Required work:
• a. Check these statements against the text on fuzzy logic and AHP below, giving a yes or no for each along with the deciding words, quoted exactly: (i) The Piracuruca River watershed is in the midwest region of Brazil. (ii) AHP makes use of pairwise comparison. (iii) AHP can be applied only to quantitative information.
• b. In one to three sentences, explain why fuzzy set theory began to be applied using geographic data, according to the text on fuzzy logic and AHP.

Source extract:
================================
Recent studies point to the importance of analyzing environmental fragility in watershed such as dos Santos and Nascimento (2021) for the Rio de Janeiro watershed in Bahia, Albuquerque and de Medeiros (2017) in Ceará, dos Santos et al. (2021) for the Piracuruca River watershed in Piauí, in the northeast region of Brazil, and Abrão and Bacani (2018) for the Santo Antônio River watershed in Mato Grosso do Sul, in the midwest region of Brazil.

In this work, fuzzy logic was used with the objective of better representing the variation of environmental characteristics. With the mathematical structure and the property of inaccuracy of boundaries between objects, fuzzy logic can treat problems that have imprecision and abstraction in their models and concepts. Fuzzy logic can represent the variation and relative importance of each criterion in the phenomenon being studied, allowing more reliable results (BURROUGH ,1992; BURROUGH; MCDONNELL, 1998; ROSENDO, 2019). Fuzzy set theory began to be applied using geographic data in the 1980s and 1990s in the works of Burrough (1989), Kollias and Voliotis (1991), and Burrough et al. (1992), as it has become useful for data where the classification of a certain element is a matter of interpretation (BANAI, 1993). Recent research involving fuzzy logic and geographic data can be found in the Cornwell et al. (2020), Parsian et al. (2021) and Madhu et al. (2021) studies.

A multicriteria analysis method, Analytic Hierarchy Process (AHP) developed by Thomas L. Saaty, was used to support the study. AHP is a method of choice based on pairwise comparison and a predefined scale to express the importance of one criterion over the other in relation to decision-making (SAATY, 1990; SAATY, 1991; SAATY E VARGAS, 2012). In addition, it is concerned with the level of consistency of the calculations and can be applied to quantitative or qualitative information (SAATY, 1987).
================================
Information provided:
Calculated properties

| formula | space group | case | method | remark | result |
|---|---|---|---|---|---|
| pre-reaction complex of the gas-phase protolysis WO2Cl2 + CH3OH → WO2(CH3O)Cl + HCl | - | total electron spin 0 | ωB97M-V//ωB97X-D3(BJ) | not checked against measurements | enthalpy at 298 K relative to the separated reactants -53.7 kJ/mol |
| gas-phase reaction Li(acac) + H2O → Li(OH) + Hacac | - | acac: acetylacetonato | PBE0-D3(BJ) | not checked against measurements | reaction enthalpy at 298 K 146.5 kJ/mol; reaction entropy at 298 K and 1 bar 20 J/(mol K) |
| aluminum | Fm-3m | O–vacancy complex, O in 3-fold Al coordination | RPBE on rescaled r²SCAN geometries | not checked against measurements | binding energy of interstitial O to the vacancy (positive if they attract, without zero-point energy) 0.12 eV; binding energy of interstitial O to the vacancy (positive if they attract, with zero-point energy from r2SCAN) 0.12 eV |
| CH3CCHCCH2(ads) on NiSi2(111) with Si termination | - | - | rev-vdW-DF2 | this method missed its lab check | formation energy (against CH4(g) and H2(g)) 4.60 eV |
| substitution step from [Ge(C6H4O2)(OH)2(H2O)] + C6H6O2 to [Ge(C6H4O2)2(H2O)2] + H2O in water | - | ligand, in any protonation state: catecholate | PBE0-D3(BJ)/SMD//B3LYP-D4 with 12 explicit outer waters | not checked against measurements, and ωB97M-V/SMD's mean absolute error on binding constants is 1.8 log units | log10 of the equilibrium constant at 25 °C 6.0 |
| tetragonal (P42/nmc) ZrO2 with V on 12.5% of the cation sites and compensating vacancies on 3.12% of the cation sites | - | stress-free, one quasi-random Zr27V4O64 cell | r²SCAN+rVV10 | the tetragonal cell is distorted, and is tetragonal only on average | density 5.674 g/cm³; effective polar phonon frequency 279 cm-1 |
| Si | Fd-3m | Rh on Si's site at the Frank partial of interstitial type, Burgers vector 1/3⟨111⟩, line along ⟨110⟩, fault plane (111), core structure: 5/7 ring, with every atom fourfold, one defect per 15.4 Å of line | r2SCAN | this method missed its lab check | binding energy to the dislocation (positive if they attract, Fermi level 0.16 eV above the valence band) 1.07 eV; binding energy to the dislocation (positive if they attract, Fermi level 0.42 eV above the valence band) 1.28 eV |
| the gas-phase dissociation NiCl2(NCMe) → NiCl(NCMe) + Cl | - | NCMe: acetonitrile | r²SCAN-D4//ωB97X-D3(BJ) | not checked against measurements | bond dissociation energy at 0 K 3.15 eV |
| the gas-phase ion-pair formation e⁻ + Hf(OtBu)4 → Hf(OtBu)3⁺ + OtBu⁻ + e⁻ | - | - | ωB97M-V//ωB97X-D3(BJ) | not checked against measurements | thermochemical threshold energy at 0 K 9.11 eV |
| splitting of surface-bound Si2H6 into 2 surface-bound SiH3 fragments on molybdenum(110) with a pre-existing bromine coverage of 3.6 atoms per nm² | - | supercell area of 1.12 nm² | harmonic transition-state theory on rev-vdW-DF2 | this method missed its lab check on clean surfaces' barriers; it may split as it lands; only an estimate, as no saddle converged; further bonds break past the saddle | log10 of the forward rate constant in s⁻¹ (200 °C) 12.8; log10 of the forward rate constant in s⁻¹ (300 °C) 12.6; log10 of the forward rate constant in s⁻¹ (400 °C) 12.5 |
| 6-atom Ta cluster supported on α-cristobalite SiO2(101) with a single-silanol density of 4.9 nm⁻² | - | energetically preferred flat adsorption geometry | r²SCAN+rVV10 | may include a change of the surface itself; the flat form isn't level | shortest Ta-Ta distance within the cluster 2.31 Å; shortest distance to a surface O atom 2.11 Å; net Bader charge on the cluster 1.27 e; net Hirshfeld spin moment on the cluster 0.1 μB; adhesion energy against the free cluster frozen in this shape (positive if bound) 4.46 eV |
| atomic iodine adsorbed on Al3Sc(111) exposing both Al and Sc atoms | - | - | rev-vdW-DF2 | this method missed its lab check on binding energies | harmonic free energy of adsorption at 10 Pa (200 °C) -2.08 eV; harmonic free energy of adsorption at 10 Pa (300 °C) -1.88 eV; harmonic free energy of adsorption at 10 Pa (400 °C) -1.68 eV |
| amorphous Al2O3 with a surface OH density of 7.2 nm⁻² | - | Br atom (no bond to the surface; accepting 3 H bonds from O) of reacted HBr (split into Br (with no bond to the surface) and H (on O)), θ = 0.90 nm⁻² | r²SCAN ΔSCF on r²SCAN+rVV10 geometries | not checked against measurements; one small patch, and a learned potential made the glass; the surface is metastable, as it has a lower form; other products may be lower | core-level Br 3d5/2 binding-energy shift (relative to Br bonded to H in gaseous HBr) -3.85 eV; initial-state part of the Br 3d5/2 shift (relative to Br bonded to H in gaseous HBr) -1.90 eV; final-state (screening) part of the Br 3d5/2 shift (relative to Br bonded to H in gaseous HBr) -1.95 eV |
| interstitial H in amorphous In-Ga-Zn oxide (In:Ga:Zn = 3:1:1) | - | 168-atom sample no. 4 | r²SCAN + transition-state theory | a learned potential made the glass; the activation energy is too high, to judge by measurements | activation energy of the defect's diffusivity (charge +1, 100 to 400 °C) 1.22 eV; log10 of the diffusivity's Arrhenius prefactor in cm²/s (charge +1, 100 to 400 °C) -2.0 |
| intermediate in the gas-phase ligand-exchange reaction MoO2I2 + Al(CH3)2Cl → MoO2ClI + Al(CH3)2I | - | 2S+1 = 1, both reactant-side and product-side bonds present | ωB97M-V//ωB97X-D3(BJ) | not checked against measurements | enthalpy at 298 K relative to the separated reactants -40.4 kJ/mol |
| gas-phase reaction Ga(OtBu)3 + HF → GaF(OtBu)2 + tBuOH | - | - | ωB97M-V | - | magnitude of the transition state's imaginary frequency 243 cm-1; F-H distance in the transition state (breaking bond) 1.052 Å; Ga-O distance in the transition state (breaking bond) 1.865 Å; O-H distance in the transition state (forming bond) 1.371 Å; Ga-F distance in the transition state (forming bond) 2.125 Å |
================================
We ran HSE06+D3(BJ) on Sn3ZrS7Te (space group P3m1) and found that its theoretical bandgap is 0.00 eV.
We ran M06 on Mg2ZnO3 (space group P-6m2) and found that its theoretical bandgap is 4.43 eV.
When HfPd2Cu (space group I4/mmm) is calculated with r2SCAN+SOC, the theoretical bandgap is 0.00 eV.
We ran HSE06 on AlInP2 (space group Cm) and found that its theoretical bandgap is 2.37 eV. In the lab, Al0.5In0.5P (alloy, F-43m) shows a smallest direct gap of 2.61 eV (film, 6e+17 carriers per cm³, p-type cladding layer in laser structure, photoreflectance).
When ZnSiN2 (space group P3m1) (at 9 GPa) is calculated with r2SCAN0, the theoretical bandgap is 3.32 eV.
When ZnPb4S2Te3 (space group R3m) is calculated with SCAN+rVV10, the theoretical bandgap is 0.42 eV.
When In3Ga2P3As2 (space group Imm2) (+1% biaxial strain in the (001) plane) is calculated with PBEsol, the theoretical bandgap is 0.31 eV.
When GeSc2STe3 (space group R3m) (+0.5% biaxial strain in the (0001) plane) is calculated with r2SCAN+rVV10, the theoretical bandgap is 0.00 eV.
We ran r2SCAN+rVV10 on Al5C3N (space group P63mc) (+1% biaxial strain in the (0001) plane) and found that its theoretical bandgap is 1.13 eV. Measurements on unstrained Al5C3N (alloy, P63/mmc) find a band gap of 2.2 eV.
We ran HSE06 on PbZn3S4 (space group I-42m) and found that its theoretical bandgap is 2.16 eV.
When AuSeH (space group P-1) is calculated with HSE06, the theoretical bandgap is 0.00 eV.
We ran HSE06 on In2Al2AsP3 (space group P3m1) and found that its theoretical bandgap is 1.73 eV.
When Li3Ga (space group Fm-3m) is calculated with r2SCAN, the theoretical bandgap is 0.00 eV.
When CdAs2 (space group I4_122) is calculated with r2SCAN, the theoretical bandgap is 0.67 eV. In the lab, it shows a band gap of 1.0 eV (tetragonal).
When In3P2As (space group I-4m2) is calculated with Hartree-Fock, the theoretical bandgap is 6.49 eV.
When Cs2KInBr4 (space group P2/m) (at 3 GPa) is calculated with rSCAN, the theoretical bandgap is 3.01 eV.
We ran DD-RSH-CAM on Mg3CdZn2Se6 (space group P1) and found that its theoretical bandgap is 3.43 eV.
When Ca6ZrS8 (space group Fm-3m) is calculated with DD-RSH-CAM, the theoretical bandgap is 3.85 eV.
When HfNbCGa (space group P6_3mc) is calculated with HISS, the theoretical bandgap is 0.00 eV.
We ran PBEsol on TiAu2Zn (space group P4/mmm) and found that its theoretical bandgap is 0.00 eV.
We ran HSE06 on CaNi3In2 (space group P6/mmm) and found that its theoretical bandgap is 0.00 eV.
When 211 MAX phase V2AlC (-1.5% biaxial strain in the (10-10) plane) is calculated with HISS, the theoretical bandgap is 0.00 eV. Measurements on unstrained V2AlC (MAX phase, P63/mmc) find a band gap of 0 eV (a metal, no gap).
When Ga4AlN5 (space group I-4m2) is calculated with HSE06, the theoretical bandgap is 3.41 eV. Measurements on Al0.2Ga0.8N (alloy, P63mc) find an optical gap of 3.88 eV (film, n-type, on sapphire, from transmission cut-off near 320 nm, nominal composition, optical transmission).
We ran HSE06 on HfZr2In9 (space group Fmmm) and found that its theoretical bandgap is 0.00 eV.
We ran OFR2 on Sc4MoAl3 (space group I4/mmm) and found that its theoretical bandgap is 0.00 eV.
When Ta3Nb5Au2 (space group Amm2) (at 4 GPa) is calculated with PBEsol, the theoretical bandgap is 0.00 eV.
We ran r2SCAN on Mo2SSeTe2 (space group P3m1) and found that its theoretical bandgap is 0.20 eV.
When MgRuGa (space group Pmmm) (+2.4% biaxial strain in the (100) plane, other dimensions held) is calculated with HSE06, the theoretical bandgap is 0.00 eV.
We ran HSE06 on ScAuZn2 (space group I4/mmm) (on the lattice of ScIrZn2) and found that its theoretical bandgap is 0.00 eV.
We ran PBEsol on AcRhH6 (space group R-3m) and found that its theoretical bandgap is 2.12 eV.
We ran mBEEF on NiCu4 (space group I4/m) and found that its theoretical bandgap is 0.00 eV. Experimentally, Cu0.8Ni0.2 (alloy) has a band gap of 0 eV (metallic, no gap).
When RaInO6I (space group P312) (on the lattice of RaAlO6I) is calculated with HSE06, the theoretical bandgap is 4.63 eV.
================================
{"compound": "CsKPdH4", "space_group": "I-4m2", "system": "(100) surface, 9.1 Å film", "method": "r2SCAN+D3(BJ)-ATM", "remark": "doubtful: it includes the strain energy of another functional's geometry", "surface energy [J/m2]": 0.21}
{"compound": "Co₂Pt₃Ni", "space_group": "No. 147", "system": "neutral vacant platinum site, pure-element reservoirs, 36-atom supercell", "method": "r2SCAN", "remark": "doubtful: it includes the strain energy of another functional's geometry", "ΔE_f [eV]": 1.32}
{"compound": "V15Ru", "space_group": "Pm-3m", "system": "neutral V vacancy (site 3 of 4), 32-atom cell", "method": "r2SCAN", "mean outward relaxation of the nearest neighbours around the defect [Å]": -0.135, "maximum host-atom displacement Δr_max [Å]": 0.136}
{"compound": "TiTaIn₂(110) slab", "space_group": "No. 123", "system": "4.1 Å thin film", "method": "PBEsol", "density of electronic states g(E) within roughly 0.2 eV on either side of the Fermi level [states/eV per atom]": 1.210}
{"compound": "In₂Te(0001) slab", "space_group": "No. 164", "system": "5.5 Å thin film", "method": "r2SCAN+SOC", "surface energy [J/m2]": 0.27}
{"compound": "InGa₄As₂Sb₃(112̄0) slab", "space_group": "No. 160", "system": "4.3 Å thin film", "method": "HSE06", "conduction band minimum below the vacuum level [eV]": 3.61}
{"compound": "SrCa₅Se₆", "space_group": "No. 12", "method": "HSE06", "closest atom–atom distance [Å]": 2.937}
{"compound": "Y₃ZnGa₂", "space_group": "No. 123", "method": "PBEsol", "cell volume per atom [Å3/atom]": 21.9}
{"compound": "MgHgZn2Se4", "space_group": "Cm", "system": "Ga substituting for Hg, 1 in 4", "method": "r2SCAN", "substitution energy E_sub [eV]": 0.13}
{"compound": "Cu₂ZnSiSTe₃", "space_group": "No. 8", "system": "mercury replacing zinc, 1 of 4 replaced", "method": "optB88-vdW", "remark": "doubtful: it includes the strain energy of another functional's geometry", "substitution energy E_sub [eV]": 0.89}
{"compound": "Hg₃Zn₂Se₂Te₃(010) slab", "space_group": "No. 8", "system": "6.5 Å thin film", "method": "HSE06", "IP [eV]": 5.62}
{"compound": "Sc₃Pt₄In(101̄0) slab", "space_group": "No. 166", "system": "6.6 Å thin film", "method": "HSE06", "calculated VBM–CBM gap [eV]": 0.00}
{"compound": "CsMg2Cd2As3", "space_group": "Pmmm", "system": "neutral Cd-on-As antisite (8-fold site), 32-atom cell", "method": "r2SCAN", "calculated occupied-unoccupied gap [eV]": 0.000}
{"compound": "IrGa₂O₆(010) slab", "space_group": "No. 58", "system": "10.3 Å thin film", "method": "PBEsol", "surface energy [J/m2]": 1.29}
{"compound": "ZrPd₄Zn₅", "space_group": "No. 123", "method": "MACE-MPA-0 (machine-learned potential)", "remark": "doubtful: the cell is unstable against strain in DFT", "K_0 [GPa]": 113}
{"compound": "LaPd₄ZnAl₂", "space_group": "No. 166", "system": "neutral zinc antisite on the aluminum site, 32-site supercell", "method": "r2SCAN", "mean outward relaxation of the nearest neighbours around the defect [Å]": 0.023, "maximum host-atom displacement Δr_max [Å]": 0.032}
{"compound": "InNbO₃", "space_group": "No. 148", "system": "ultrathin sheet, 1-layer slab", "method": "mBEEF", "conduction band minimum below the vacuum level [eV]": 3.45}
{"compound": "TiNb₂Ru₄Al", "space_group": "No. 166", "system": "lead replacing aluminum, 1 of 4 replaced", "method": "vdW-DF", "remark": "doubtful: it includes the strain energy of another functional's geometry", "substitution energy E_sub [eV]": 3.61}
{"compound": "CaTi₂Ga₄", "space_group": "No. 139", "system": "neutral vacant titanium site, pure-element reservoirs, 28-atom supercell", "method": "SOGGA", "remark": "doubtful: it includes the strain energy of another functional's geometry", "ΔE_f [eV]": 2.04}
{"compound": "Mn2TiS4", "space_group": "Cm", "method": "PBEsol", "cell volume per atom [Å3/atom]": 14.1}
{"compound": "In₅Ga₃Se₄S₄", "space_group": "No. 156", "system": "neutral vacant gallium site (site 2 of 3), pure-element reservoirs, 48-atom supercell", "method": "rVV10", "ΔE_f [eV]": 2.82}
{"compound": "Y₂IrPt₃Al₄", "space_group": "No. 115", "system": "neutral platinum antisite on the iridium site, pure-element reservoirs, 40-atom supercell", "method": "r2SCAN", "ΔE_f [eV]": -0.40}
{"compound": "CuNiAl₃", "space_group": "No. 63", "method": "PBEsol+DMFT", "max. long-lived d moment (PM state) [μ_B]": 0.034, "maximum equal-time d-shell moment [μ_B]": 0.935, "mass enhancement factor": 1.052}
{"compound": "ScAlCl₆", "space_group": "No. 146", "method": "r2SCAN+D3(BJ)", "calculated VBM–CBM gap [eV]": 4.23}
================================
Task-by-task results:
• a. (i) No: "the Piracuruca River watershed in Piauí, in the northeast region of Brazil". (ii) Yes: "AHP is a method of choice based on pairwise comparison and a predefined scale". (iii) No: "can be applied to quantitative or qualitative information".

• b. Fuzzy set theory began to be applied this way because it had become useful for a certain type of data. In such data, how a certain element is classified is a matter of interpretation.